__TASK INSTRUCTIONS__.
Check each statement against the text below on gig workers. Answer yes if it agrees with the text or no if it does not, and quote exactly the words that decide it.
1. Courts and state laws are giving gig workers less and less protection.
2. Gig workers can claim unemployment if their work assignments stop coming.
3. The recent decision that the text mentions came from a federal court in Massachusetts.

__PROVIDED PASSAGE__.
_ _ _ _

Gig Workers: You Might Really be Employees

 In Employment Law, Overtime Law, Wage Law

Employers try to misclassify gig workers as independent contractors to avoid compliance with wage and overtime laws. However, all across the country, gig workers are being protected more and more by courts and state laws. This is good news. For years, employers have been illegally misclassifying gig workers as independent contractors to avoid paying minimum wage, overtime and providing other benefits and rights that are owed to employees. Gig workers, for example, cannot claim unemployment if they stop receiving work assignments or receive workers compensation benefits if they are injured on the job. If you are a gig worker, consult experienced and proven employee rights attorneys like the ones at Herrmann Law. Your employer may be significantly underpaying you and violating the full panoply of rights guaranteed to you by state and federal labor laws by misclassifying you as an “independent contractor” when in reality you are legally an “employee.”

Gig Workers Misclassified as Independent Contractors

A recent decision from a federal court in Massachusetts demonstrates the point. See Hogan v. The InStore Group, LLC., Civil Action No. 17-10027 (US Dist. Mass. January 11, 2021).

_ _ _ _

__COLLECTED DATA__.

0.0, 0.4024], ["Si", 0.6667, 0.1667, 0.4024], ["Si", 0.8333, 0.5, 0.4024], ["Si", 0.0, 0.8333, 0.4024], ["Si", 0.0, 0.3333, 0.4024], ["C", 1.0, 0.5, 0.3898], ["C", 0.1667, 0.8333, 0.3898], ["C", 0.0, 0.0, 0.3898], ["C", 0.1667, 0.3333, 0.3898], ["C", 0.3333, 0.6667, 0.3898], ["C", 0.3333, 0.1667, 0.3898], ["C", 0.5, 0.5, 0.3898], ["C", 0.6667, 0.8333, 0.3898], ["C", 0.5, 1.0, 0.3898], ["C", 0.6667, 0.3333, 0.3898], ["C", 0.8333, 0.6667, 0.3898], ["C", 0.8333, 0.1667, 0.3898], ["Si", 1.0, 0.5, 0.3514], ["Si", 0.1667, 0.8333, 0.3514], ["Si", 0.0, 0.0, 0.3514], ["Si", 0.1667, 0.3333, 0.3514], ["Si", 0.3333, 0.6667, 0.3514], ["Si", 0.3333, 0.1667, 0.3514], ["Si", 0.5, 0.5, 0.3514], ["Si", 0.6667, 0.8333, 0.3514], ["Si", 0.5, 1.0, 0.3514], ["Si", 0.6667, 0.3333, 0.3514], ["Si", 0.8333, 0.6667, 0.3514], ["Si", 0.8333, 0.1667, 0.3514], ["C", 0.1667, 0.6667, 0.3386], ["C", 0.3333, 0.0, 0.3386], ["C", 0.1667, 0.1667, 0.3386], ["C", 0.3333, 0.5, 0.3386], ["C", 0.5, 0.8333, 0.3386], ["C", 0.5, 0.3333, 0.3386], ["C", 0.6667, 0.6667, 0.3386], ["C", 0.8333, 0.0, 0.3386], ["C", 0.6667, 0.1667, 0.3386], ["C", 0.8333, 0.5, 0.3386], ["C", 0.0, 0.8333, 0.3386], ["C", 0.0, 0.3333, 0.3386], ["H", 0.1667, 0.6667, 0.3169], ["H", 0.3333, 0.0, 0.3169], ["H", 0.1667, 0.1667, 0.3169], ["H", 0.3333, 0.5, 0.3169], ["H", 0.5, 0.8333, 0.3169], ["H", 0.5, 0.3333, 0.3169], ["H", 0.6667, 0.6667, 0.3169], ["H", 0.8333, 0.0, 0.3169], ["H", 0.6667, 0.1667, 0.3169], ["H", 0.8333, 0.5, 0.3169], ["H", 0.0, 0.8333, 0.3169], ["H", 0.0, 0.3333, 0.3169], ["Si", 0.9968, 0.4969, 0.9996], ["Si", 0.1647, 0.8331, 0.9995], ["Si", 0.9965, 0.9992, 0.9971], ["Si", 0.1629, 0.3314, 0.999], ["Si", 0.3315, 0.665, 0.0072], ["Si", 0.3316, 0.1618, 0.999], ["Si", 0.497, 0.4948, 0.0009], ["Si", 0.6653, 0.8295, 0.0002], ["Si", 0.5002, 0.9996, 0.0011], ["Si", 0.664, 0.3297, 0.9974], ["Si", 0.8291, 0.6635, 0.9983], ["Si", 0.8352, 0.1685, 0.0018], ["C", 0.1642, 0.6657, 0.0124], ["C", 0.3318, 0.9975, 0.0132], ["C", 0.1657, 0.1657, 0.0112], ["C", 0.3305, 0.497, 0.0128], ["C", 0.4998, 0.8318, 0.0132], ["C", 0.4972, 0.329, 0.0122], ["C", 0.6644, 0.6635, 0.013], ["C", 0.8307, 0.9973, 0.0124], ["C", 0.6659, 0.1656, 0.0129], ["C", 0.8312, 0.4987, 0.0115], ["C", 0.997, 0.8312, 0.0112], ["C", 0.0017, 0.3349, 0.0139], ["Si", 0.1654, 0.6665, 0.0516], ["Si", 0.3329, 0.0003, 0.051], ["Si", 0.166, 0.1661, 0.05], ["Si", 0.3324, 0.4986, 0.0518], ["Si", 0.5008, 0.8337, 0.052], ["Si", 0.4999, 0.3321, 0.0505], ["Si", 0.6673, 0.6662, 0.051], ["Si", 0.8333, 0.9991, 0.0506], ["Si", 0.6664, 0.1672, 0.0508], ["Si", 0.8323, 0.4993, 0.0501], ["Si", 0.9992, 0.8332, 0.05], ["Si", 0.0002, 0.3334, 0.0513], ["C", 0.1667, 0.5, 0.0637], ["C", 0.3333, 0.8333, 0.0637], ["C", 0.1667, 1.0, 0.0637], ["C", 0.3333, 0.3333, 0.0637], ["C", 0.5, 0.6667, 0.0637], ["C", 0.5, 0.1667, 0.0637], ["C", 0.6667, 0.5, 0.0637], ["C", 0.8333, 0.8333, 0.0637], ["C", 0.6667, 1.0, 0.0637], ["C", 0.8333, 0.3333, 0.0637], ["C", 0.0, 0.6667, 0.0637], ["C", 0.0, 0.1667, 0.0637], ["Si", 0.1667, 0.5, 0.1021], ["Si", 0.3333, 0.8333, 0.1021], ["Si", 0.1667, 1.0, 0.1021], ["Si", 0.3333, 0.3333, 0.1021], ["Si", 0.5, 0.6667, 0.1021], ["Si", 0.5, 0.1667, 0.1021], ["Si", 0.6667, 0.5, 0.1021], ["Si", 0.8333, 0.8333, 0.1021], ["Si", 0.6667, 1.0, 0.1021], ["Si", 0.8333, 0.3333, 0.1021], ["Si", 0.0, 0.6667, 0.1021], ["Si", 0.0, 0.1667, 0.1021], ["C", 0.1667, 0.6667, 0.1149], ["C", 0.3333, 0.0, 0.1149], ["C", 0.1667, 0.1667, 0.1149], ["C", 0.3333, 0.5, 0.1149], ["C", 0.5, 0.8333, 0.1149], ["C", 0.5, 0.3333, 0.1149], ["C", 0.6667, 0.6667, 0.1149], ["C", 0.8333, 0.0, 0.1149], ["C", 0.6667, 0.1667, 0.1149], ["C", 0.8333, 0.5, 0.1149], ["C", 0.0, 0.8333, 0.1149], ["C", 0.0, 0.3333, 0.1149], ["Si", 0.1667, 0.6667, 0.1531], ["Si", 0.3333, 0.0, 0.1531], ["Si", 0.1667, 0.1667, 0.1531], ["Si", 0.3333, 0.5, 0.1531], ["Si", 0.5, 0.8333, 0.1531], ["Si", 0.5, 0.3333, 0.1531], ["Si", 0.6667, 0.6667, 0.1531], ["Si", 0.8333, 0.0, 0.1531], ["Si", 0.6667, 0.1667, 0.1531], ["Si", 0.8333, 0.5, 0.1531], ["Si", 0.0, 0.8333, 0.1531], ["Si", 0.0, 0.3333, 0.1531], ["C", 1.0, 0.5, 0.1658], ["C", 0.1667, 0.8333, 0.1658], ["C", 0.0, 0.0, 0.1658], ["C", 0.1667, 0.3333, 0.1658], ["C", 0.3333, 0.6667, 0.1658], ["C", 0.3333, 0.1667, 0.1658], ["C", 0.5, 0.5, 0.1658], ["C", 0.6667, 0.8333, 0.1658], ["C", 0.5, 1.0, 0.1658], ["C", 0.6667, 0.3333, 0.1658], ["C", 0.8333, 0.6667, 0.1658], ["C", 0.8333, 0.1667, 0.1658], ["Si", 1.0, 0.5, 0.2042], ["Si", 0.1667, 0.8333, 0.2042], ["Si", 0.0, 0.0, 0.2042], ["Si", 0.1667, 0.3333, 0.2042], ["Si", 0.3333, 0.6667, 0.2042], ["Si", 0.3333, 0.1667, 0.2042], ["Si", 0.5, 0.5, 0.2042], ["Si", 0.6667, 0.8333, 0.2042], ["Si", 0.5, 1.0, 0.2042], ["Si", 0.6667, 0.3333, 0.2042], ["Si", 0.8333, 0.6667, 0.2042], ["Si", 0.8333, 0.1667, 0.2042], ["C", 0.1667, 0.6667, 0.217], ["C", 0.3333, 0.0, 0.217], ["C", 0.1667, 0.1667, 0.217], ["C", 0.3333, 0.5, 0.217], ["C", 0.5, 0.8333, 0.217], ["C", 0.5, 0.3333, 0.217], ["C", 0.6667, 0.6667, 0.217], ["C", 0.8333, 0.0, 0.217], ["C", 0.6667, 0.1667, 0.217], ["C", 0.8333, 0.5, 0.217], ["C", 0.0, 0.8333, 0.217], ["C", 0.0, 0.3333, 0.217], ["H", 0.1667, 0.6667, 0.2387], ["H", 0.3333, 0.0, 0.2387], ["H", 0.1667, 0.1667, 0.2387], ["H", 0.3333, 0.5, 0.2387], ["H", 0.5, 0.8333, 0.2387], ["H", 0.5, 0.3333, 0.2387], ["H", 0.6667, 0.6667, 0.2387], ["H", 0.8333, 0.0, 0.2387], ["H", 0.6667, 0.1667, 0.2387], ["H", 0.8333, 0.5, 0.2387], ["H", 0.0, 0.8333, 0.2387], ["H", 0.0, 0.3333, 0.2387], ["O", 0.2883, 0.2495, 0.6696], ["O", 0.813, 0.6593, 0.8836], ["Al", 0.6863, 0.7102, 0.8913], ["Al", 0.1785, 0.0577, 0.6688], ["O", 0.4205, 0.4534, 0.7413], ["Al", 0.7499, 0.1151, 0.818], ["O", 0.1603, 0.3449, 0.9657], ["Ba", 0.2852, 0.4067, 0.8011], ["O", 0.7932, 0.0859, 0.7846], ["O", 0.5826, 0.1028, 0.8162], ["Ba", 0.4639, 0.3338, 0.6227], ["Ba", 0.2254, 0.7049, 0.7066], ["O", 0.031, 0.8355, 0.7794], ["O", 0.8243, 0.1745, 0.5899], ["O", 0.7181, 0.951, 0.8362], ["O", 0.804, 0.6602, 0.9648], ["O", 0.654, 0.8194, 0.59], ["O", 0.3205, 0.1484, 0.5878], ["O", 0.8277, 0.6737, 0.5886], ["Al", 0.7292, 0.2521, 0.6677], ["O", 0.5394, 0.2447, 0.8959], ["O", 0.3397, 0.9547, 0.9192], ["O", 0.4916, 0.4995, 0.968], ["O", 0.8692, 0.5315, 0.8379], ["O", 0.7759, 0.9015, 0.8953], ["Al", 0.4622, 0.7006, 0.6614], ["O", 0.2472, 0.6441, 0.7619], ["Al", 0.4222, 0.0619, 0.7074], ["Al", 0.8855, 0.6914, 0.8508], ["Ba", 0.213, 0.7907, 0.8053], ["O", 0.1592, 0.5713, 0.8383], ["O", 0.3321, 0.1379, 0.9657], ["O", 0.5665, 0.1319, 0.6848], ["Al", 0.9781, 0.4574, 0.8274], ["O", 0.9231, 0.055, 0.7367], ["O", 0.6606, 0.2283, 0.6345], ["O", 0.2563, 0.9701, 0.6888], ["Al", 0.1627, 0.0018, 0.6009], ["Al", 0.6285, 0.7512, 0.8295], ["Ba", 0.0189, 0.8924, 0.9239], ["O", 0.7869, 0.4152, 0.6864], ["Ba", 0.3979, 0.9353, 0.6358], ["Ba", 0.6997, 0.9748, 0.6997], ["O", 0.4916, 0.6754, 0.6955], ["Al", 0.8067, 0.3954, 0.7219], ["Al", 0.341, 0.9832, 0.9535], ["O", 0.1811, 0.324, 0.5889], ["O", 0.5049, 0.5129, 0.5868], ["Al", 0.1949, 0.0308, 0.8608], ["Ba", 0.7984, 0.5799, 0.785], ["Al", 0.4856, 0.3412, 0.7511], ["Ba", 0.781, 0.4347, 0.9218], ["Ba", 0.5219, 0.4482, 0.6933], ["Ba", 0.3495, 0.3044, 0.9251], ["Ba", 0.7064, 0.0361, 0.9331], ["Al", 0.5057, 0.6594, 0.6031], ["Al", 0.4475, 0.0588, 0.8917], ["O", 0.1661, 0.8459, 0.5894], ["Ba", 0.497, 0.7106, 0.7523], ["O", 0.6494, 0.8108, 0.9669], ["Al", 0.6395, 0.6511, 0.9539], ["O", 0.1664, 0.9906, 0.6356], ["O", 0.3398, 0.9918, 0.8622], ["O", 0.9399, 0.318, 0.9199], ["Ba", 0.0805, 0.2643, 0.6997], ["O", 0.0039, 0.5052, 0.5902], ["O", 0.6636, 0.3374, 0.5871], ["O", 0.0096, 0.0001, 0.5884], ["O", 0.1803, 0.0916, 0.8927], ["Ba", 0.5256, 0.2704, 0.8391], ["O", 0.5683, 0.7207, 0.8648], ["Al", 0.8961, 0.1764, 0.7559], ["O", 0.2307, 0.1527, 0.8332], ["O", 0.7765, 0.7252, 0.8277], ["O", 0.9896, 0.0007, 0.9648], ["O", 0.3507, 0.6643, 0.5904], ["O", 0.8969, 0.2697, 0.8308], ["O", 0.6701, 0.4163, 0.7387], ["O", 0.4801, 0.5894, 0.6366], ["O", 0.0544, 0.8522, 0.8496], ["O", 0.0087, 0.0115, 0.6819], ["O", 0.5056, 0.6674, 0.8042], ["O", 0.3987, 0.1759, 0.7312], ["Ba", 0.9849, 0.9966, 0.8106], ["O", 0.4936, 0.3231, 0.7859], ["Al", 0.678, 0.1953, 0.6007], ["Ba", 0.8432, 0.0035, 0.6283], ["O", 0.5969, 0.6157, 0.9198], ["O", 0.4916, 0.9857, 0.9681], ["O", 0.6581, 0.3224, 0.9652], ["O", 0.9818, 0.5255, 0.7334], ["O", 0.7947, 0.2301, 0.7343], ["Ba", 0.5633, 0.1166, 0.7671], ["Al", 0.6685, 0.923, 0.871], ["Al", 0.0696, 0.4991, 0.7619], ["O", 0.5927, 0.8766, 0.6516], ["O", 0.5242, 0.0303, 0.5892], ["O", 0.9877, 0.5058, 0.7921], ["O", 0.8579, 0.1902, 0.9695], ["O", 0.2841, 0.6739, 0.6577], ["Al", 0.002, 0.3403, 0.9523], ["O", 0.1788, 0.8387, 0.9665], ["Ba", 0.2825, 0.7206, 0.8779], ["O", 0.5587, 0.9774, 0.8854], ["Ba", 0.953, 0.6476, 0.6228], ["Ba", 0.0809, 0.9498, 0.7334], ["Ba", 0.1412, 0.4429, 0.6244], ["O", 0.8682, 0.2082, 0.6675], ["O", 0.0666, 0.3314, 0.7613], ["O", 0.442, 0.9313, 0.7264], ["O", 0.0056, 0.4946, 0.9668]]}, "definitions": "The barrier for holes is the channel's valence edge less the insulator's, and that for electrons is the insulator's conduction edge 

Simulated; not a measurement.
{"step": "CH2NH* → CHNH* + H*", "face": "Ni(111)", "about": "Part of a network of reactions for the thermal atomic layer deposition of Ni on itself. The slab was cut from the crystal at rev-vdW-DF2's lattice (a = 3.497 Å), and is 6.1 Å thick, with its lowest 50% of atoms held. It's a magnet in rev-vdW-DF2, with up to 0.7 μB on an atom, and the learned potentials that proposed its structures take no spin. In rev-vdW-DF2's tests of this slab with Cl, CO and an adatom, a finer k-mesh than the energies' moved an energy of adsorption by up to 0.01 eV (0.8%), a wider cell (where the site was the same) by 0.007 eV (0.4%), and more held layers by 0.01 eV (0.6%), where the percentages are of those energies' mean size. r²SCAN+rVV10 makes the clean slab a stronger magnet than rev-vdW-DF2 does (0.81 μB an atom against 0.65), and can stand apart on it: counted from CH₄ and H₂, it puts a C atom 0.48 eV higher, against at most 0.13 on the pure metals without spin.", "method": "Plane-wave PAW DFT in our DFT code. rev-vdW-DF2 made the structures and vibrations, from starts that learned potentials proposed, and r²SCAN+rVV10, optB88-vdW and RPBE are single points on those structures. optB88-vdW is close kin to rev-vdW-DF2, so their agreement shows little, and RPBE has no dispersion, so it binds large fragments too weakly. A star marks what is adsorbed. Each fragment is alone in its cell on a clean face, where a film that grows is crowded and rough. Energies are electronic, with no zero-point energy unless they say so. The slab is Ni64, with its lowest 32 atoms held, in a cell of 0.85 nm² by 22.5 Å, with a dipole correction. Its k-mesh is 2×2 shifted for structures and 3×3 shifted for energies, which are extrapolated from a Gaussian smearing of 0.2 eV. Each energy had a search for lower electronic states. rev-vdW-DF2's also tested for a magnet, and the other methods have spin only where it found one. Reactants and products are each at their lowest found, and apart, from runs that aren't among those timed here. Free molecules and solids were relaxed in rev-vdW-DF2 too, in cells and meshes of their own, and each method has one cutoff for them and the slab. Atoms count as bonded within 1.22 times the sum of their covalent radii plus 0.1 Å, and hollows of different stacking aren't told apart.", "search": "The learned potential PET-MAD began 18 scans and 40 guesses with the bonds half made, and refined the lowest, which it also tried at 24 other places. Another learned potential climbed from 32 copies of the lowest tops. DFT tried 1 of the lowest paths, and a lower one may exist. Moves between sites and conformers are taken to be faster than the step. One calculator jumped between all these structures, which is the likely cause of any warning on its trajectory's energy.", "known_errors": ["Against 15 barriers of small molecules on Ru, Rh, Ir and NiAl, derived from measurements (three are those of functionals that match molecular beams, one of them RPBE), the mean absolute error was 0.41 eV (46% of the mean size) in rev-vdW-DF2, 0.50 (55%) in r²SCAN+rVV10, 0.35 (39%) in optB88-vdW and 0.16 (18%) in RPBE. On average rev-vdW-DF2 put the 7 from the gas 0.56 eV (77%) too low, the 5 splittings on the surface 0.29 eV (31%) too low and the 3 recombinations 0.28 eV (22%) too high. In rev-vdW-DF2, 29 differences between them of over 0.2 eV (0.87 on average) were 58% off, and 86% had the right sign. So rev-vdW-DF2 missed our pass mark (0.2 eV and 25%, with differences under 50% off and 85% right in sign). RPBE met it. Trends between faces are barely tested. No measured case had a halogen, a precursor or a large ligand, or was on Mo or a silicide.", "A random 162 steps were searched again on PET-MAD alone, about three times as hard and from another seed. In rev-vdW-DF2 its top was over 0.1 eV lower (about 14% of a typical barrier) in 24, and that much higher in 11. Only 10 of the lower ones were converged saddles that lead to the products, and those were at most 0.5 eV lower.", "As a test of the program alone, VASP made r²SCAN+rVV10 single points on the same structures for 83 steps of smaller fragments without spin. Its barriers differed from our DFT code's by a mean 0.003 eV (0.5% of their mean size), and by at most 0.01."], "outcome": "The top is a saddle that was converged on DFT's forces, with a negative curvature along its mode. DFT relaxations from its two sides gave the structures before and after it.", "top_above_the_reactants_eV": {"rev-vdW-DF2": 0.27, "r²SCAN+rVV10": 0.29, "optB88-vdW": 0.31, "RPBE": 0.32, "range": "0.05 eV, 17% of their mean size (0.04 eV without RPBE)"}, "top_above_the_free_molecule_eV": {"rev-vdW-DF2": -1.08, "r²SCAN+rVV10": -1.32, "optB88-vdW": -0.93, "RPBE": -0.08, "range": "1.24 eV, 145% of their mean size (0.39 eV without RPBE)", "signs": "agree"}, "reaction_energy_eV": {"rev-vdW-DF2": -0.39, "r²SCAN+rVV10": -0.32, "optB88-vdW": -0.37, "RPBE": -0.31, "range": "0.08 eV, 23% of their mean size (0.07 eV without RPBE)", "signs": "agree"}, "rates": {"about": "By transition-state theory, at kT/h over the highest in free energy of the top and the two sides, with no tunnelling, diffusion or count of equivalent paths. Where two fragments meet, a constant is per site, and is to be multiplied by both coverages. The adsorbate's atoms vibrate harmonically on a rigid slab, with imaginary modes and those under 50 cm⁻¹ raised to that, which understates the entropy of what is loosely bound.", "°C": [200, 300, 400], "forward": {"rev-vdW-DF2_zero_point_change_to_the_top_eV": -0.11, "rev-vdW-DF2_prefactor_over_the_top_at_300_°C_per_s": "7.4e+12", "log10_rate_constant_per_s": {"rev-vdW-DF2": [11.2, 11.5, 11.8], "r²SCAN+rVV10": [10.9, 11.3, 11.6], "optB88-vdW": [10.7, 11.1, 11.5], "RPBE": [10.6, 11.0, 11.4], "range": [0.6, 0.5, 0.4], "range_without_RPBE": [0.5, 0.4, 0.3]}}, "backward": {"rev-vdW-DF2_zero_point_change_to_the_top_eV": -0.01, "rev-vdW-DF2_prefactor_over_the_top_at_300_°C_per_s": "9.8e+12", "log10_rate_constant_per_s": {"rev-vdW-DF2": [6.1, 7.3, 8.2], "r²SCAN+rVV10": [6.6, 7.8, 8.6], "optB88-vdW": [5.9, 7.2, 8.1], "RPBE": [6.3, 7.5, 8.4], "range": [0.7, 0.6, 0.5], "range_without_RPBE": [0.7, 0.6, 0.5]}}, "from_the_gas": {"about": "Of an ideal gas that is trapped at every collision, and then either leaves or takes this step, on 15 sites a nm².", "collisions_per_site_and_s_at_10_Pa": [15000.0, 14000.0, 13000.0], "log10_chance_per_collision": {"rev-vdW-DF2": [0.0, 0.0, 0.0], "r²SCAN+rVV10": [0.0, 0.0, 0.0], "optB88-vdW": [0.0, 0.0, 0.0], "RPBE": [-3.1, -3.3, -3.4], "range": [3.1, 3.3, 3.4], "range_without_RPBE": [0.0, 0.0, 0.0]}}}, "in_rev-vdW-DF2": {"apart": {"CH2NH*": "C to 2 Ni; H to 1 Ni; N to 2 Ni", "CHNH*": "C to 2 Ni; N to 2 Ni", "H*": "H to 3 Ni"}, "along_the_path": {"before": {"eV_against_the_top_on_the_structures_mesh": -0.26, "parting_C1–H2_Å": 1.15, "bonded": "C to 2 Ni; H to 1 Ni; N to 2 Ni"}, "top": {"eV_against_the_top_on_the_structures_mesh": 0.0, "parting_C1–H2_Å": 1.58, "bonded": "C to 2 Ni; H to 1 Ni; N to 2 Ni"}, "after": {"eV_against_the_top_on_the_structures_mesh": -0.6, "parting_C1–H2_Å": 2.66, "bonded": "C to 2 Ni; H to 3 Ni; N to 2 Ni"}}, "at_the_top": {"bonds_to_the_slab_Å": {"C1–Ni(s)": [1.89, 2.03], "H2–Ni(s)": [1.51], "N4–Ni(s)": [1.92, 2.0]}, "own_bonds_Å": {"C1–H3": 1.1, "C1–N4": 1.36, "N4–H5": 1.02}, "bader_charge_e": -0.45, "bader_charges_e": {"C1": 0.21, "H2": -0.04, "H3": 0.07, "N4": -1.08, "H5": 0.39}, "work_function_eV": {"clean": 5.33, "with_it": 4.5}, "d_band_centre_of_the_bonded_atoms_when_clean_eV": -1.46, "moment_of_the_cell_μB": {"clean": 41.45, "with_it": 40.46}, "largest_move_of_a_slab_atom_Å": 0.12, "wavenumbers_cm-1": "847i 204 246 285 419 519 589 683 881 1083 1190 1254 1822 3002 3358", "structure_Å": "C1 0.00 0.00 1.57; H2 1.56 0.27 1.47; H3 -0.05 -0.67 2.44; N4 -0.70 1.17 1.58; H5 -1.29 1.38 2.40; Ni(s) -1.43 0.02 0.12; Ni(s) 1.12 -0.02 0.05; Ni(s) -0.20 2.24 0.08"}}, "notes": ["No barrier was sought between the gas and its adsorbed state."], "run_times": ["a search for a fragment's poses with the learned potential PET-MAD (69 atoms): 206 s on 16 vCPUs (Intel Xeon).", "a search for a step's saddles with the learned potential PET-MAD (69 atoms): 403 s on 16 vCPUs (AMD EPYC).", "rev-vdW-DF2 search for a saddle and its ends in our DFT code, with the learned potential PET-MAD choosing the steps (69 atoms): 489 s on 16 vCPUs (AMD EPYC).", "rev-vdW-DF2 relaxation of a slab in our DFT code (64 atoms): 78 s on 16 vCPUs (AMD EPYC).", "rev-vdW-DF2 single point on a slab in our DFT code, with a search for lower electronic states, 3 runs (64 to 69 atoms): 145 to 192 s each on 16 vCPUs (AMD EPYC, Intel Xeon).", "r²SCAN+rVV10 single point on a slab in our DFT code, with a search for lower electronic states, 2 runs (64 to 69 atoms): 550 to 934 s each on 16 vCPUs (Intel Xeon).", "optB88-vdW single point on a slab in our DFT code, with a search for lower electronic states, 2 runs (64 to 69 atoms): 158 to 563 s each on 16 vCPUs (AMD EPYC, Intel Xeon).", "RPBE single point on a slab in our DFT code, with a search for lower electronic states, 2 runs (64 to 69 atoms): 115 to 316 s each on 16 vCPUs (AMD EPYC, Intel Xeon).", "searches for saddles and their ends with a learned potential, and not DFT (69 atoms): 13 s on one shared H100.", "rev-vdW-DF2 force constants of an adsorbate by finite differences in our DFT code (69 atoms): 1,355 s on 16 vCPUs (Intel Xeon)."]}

_ _ _ _

__PROBLEM SOLUTION__.
1. No: "gig workers are being protected more and more by courts and state laws"
2. No: "cannot claim unemployment if they stop receiving work assignments"
3. Yes: "A recent decision from a federal court in Massachusetts"